__Task objective__
Using the text on tech sector jobs below, explain in one or two sentences why passion is greatly valued in companies as big as Apttus and Google.

As the age of technology continues, companies are being created to suit this new economy. With these new companies come new jobs and new opportunities for career advancements. Pew Research published a 2015 study showing the growth of tech sector jobs in the U.S. from 1997 to 2014. It reported that the number jumped from 2.2 million in 1997 to 3.9 million in 2009, and then again, according to CompTIA, a tech company that provides professional trade certification for the technology industry, to 6.5 million in 2014.
For example, the software-as-a-service company Apttus, has grown from 30 to 600 employees just seven years, making it a prime example of a company full of opportunities to advance as the company continues to grow. The tech giant Google started out with only 21 employees, and has grown their employee count to 53,700. In companies as big as these, many need to stand out from the crowd, which is why passion is greatly valued, whether or not the person possesses tech specific skills. Tech companies are new and exciting.

__Recorded information__
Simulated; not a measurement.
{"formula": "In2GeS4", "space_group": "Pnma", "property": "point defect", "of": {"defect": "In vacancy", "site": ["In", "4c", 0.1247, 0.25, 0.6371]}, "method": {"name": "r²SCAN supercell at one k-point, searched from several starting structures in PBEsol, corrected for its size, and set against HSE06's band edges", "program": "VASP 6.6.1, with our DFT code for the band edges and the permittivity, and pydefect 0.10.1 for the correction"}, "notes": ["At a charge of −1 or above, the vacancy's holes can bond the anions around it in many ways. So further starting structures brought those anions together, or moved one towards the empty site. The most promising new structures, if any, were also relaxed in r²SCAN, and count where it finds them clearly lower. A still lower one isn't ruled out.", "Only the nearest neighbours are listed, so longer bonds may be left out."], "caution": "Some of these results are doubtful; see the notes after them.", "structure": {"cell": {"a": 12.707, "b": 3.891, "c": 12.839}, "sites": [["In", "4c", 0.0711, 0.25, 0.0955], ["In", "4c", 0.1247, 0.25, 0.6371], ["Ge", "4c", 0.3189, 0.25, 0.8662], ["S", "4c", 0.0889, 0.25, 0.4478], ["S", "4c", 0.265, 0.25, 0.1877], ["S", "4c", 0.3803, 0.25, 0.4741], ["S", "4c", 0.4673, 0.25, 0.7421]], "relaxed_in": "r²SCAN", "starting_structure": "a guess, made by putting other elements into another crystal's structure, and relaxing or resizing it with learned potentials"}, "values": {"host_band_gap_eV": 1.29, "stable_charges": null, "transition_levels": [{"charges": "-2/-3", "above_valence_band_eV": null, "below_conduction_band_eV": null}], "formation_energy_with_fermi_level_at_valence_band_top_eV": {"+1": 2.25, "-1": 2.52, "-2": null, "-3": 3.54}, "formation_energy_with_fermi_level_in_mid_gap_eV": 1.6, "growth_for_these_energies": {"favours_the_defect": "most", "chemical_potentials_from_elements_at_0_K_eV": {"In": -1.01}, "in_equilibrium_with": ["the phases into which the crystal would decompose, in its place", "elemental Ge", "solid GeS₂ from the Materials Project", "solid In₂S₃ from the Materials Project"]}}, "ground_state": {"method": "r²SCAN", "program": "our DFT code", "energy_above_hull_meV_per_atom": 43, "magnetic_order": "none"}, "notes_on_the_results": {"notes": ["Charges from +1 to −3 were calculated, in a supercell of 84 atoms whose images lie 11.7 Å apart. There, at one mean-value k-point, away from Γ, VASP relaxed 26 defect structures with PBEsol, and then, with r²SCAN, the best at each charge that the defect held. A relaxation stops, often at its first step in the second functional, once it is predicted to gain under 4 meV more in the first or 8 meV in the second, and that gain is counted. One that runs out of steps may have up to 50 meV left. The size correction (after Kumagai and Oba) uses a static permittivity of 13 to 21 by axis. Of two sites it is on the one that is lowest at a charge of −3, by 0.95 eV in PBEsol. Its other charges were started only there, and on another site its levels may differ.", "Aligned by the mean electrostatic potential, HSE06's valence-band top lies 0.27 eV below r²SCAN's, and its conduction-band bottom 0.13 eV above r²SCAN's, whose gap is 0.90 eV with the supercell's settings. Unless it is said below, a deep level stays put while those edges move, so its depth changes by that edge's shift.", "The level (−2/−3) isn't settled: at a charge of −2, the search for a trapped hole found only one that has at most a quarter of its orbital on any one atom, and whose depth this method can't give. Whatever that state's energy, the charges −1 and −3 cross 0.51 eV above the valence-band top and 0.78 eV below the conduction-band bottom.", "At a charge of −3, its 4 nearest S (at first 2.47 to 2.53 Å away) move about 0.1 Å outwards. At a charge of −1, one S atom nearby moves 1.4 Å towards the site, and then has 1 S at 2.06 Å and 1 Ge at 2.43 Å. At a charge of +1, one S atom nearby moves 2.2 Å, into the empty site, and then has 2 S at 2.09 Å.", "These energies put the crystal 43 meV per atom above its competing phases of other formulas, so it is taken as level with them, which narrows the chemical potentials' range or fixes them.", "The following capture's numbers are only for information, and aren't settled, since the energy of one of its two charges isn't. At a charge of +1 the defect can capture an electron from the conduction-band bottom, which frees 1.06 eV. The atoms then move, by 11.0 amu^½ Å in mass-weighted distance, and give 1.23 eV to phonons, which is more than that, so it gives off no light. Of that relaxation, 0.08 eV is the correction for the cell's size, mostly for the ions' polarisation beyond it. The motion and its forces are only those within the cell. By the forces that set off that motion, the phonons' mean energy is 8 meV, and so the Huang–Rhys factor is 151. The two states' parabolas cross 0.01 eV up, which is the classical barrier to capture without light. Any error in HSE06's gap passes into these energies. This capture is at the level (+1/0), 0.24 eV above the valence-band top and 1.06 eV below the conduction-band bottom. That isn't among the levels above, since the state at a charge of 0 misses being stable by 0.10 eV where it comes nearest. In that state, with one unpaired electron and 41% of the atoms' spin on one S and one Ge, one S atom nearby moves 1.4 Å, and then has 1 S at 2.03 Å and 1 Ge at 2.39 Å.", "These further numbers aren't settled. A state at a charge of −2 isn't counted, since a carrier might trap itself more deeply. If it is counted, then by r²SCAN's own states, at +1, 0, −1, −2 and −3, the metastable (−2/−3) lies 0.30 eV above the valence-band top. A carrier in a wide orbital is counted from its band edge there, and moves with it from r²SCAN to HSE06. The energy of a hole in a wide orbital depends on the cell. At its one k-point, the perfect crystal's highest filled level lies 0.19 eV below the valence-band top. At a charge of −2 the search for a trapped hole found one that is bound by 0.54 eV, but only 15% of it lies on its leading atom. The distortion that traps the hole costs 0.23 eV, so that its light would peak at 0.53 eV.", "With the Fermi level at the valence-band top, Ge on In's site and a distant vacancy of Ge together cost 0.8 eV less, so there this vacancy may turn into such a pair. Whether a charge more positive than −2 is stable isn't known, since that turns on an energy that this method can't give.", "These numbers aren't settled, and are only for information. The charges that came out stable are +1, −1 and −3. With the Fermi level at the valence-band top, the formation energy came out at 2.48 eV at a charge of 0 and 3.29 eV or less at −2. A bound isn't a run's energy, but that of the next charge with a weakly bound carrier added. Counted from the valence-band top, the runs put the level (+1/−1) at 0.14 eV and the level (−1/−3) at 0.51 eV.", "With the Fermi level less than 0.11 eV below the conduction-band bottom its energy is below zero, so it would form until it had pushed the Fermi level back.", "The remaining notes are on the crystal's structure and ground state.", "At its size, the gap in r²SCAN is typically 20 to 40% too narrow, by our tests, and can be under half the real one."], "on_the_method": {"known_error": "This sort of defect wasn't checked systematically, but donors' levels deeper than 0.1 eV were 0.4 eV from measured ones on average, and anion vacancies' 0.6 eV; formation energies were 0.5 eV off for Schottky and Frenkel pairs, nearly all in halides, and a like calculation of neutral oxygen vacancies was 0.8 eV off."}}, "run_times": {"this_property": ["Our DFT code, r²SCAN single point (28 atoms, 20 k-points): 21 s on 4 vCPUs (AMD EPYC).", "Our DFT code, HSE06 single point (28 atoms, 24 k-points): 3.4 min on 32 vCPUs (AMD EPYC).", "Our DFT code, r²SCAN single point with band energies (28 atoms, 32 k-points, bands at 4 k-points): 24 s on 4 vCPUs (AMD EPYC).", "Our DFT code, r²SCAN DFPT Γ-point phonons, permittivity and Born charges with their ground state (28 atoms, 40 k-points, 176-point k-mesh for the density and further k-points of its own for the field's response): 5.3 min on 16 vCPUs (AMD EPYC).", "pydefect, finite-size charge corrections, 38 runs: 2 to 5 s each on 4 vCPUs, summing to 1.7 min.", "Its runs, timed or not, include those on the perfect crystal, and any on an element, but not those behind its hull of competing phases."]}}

__Response to this task__
In companies that big, many people need to stand out from the crowd. Passion is therefore greatly valued, whether or not a person has tech-specific skills.